In many ways it is almost poetic that the film's release was delayed by a couple of years. In the interval the band saw fit to record an album of new material, but perhaps more importantly the period between the planned screening in Leytonstone in 2020 and last night's event spanned some of the most bizarre events in British political history... yet more confirmation that the Neurotics knew... don't argue!
From arrival in London, specifically, The Blue Posts in Newman Street, through to entering the hallowed depths of the 100 Club there was a wonderful atmosphere, a sense of solidarity... 300 or so people crammed into an Oxford Street basement with aligned values at a time when elements of the press inform the public that a woke generation are about to destroy everything we stand for as a nation.
The film is brilliant, all credit to Luke Baker for this extraordinary achievement.
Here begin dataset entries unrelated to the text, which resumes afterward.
DFT results

MgLaAgSi2 (I-4m2); r2SCAN; density of states within about 0.2 eV of the Fermi level: 0.420 states/eV per atom; Drude plasma energy (along c): 3.297 eV; resistivity times mean free path, ρλ (mean over directions): 25.61 10⁻¹⁶ Ω m²; resistivity times mean free path, ρλ (in the basal plane): 28.68 10⁻¹⁶ Ω m²; resistivity times mean free path, ρλ (along c): 21.09 10⁻¹⁶ Ω m²
ZnPtPd2 (P4/mmm); LDA; density of states within about 0.2 eV of the Fermi level: 0.922 states/eV per atom
CeHI2 (P63/mmc); SCAN+rVV10; density of states within about 0.2 eV of the Fermi level: 1.538 states/eV per atom; spin polarisation near the Fermi level: 100 %; largest spin moment on one atom: 0.957 μB
SrCa3Ge4 (Cm), -1% uniaxial strain along [100]; PBEsol; density of states within about 0.2 eV of the Fermi level: 0.432 states/eV per atom; energy relative to the unstrained cell: 0.614 meV/atom; uniaxial stress, positive in tension: -0.838 GPa
Au2Al (I4/mcm), same cell size and shape as Au2In; WC (remark: doubtful); density of states within about 0.2 eV of the Fermi level: 0.318 states/eV per atom
Zr2S2SeTe (P3m1); rev-vdW-DF2; density of states within about 0.2 eV of the Fermi level: 0.226 states/eV per atom; shear modulus (Hill average): 22.02 GPa; Young's modulus (Hill average): 54.57 GPa; elastic constant C11: 105.9 GPa; elastic constant C12: 24.65 GPa; elastic constant C13: 12.20 GPa
TaWSe2Te2 (P-6m2); optB88-vdW; density of states within about 0.2 eV of the Fermi level: 0.636 states/eV per atom; shear modulus (Hill average): 20.02 GPa; Young's modulus (Hill average): 51.48 GPa; elastic constant C11: 103.6 GPa; elastic constant C12: 42.02 GPa; elastic constant C13: 14.67 GPa
Fe2P-type Pd2Ge, (0001)-plane biaxial strain: +3%; AM05; density of states within about 0.2 eV of the Fermi level: 0.251 states/eV per atom
WNb2VC4 (Pmm2); r2SCAN; density of states within about 0.2 eV of the Fermi level: 0.718 states/eV per atom
Pd4AuIn (C2/m), at 6 GPa; PBEsol; density of states within about 0.2 eV of the Fermi level: 0.465 states/eV per atom
NbMoGe2 (Imm2); AM05; density of states within about 0.2 eV of the Fermi level: 0.629 states/eV per atom; mean Fermi velocity: 3.024 10⁵ m/s
Mn2C (Pnnm); HSE06 (remark: doubtful); density of states within about 0.2 eV of the Fermi level: 0.231 states/eV per atom; spin polarisation near the Fermi level: -54.98 %; largest spin moment on one atom: 3.132 μB
ZnZr3 (Pmmn); r2SCAN; density of states within about 0.2 eV of the Fermi level: 0.913 states/eV per atom
Pd2InAl (P4/mmm); HSE06; density of states within about 0.2 eV of the Fermi level: 0.244 states/eV per atom; shear modulus (Hill average): 49.43 GPa; Young's modulus (Hill average): 132.8 GPa; elastic constant C11: 192.8 GPa; elastic constant C12: 121.1 GPa; elastic constant C13: 114.9 GPa
VZrTa2Ge2 (I4mm); PBEsol; density of states within about 0.2 eV of the Fermi level: 0.549 states/eV per atom; shear modulus (Hill average): 48.30 GPa; Young's modulus (Hill average): 131.9 GPa; elastic constant C11: 200.3 GPa; elastic constant C12: 183.8 GPa; elastic constant C13: 96.67 GPa
Nb5Ru (P4/mmm), +1.6% uniaxial strain along [100], other dimensions held; r²SCAN+rVV10; density of states within about 0.2 eV of the Fermi level: 0.775 states/eV per atom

There was a comment from someone in the film, sorry I forget who, that said that Harlow was just waiting for punk to happen. Whilst unfortunately I was not witness to the development of the 'Stortbeat' scene (being 1) too young and 2) in a different part of the country), I think that the real achievement of punk lies in a local and independent meeting of minds and bands, venues etc etc. As was evident in the pub and later in the 100 Club the bonds and friendships formed way back then endure to this day. You cannot ask for better than that!
These days I limit my filming of gigs, it annoys people (although I can honestly say that if ever I do record something it is never impinges on other punters view of the stage!) and I get it. However, occasionally, the event warrants it and this was one such case. Last weekend Gunta and I saw Steve play a solo gig at The Hare pub in Harlow. That afternoon he discussed the inspiration behind the song 'This Fragile Life', a Harlow resident revealed to be a lady named Maggie Reynolds who died in poverty in the early 1980's. Last night, the song, as important in my mind as 'Kick Out The Tories' or 'Living With Unemployment' had a 'Repercussions' makeover with the introduction of brass (not to forget a second guitarist by the name of Leigh!).
All in all, a brilliant night of positive affirmation that things can get better!